Over the course of time many types of property were accepted as being forty-shilling freeholds and the residence requirement disappeared.
According to Seymour:
Because of the above interpretations and as the qualifying figure was not uplifted or based on backdated valuations the number of qualified voters gradually expanded. Tempering this extension to the franchise were laws proposed by objectors who deemed the non-landowning office holders and smallest landowners/investors as a dangerously large franchise.
A disputed point, on which the Whig majority in the Commons prevailed, was that freeholders in boroughs who did not occupy their property should vote in the counties in which the borough was situated. The Tories objected that urban interests would affect the representation of agricultural areas. The Whigs pointed out this had always been the case with urban areas not previously represented as borough constituencies. This provision proved to be damaging to the Liberal cause later in the century.
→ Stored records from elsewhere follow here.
When an interstitial N2 molecule in amorphous In-Ga-Zn oxide (In:Ga:Zn = 1:1:4) (charge 0, as an N2 molecule, with N bonded to Zn at 2.44 Å, and N bonded to no metal) is calculated with DFT-r2SCAN (remark: a learned potential made the glass), the N-N bond length is 1.097 Å, the highest harmonic wavenumber of the defect's atoms, with the host held is 2344 cm-1 and the mean Bader charge of that N is -0.06 e.
We ran DFT-r2SCAN on a N$_{2}$ molecule at an interstitial site in amorphous InGaZnO with an In:Ga:Zn ratio of 2:3:1 (total charge 0, nitrogen present as molecular N$_{2}$, not bound to any metal atom) (remark: a learned potential made the glass) and found that its N-N bond length is 1.095 Å, its highest harmonic wavenumber of the defect's atoms, with the host held is 2365 cm-1 and its mean Bader charge of that N is -0.06 e.
When a N$_{2}$ molecule at an interstitial site in amorphous InGaZnO with an In:Ga:Zn ratio of 2:2:1 (total charge 0, nitrogen present as molecular N$_{2}$, not bound to any metal atom) is calculated with DFT-r2SCAN (remark: a learned potential made the glass), the N-N bond length is 1.097 Å, the highest harmonic wavenumber of the defect's atoms, with the host held is 2362 cm-1 and the mean Bader charge of that N is -0.04 e.
We ran DFT-r2SCAN on an interstitial N2 molecule in amorphous In-Ga-Zn oxide (In:Ga:Zn = 2:1:1) (charge 0, as an N2 molecule, with N bonded to no metal, and N bonded to no metal) (remark: a learned potential made the glass) and found that its N-N bond length is 1.097 Å, its highest harmonic wavenumber of the defect's atoms, with the host held is 2351 cm-1 and its mean Bader charge of that N is -0.04 e.
We ran DFT-r2SCAN on a single N$_{2}$ molecule in an interstitial position in amorphous 1:2 In-Ga oxide (charge 0, as an N2 molecule, with N bonded to In at 2.55 Å, and N bonded to Ga at 2.12 Å) (remark: a learned potential made the glass) and found that its N-N bond length is 1.093 Å, its highest harmonic wavenumber of the defect's atoms, with the host held is 2385 cm-1 and its mean Bader charge of that N is -0.07 e.
When an interstitial N2 molecule in amorphous Ga-Zn oxide (Ga:Zn = 1:1) (charge 0, as an N2 molecule, with N bonded to no metal, and N bonded to no metal) is calculated with DFT-r2SCAN (remark: a learned potential made the glass), the N-N bond length is 1.092 Å, the highest harmonic wavenumber of the defect's atoms, with the host held is 2399 cm-1 and the mean Bader charge of that N is -0.05 e.
We ran DFT-r2SCAN on a single N$_{2}$ molecule in an interstitial position in amorphous 1:1 In-Zn oxide (charge 0, as an N2 molecule, with N bonded to Zn at 2.37 Å, and N bonded to Zn at 2.17 Å, Zn at 2.36 Å) (remark: a learned potential made the glass) and found that its N-N bond length is 1.105 Å, its highest harmonic wavenumber of the defect's atoms, with the host held is 2245 cm-1 and its mean Bader charge of that N is -0.12 e.
We ran DFT-r2SCAN on an interstitial N2 molecule in amorphous In-Ga-Zn oxide (In:Ga:Zn = 5:1:6) (charge 0, as an N2 molecule, with N bonded to no metal, and N bonded to In at 2.57 Å) (remark: a learned potential made the glass) and found that its N-N bond length is 1.095 Å, its highest harmonic wavenumber of the defect's atoms, with the host held is 2367 cm-1 and its mean Bader charge of that N is -0.06 e.
We ran DFT-r2SCAN on a single N$_{2}$ molecule in an interstitial position in amorphous 1:5 In-Ga oxide (total charge 0, nitrogen present as molecular N$_{2}$, not bound to any metal atom) (remark: a learned potential made the glass) and found that its N-N bond length is 1.095 Å, its highest harmonic wavenumber of the defect's atoms, with the host held is 2372 cm-1 and its mean Bader charge of that N is -0.05 e.
When a N$_{2}$ molecule at an interstitial site in amorphous InGaZnO with an In:Ga:Zn ratio of 1:1:2 (charge 0, as an N2 molecule, with N bonded to no metal, and N bonded to Zn at 2.49 Å) is calculated with DFT-r2SCAN (remark: a learned potential made the glass), the N-N bond length is 1.098 Å, the highest harmonic wavenumber of the defect's atoms, with the host held is 2331 cm-1 and the mean Bader charge of that N is -0.07 e.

Computed values

[r2SCAN] Mg2Zn3O5 [I4/mmm], under biaxial strain of +2% in the (001) plane: orientation-averaged phonon thermal conductivity at 300 K = 10.15 W/m·K, lattice thermal conductivity perpendicular to the c axis at 300 K = 10.46 W/m·K, mean κ_lat of the monoisotopic crystal at T = 300 K = 10.25 W/m·K
[PET-OMat-S (machine-learned potential)] Mg3ZnO4 [P3m1], under biaxial strain of +0.75% in the (0001) plane: orientation-averaged phonon thermal conductivity at 300 K = 36.36 W/m·K, lattice thermal conductivity perpendicular to the c axis at 300 K = 44.67 W/m·K, lattice thermal conductivity parallel to c (300 K) = 19.75 W/m·K, mean κ_lat of the monoisotopic crystal at T = 300 K = 39.20 W/m·K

It was found that about 70% of the county constituency electorate after passage of the Reform Act 1832 still qualified to vote.
From 1885 the property-owning franchise became less important than the occupancy one. Only about 20% of the county electorate were freeholders in 1886 and the proportion declined to about 16% in 1902.
In 1918, with the introduction of a full adult male franchise, property qualifications only affected some of the new women voters and plural voting business property owners. They needed respectively a £5 and £10 qualification – the forty shilling qualification ended. Universal adult suffrage was enacted in 1928 and the remaining plural votes were abolished by the Representation of the People Act 1948 so that by and since the 1950 United Kingdom general election no voters have qualified on the basis of the ownership of land.

Ireland

Similarly in Ireland before 1829 the franchise for county constituencies was restricted to forty-shilling freeholders. This gave anyone who owned or rented land that was worth forty shillings or more, the right to vote. As a consequence they were termed the "forty-shilling freeholders". This included many Catholics who obtained the vote under the Roman [Catholic Relief Act 1793] for the Irish House of Commons.
The Parliamentary Elections (Ireland) Act 1829, enacted on the same day as the Roman Catholic Relief Act 1829, raised the franchise qualification to the English threshold level of ten pounds. This eliminated the middling tenantry who had risked much in defying their landlords on Daniel O'Connell's behalf in the 1828 Clare by-election that helped finally force the issue of Catholic access to Parliament, and it reduced the overall electorate in the country from 216,000 voters to just 37,000.
O'Connell's erstwhile ally in Ulster, George Ensor predicted as the price for allowing "a few Catholic gentlemen to be returned to Parliament", the sacrifice of the forty-shilling freeholder and "indifference" it demonstrated to the cause of parliamentary reform would prove "disastrous" for the country. In Ensor's home county Armagh, "Emancipation" reduced an electorate of over 8,000 by three quarters so that even after the Reform Act 1832 and the Representation of the People (Ireland) Act 1832, it stood at just 3,487.
The forty-shilling qualification continued after 1829 in the comparatively small number of Irish boroughs which had the status of a corporate county. But the ten-pound threshold remained the basis of the county franchise in Ireland until the Representation of the People Act 1884 which extended the same voting qualifications as existed in the towns to the countryside.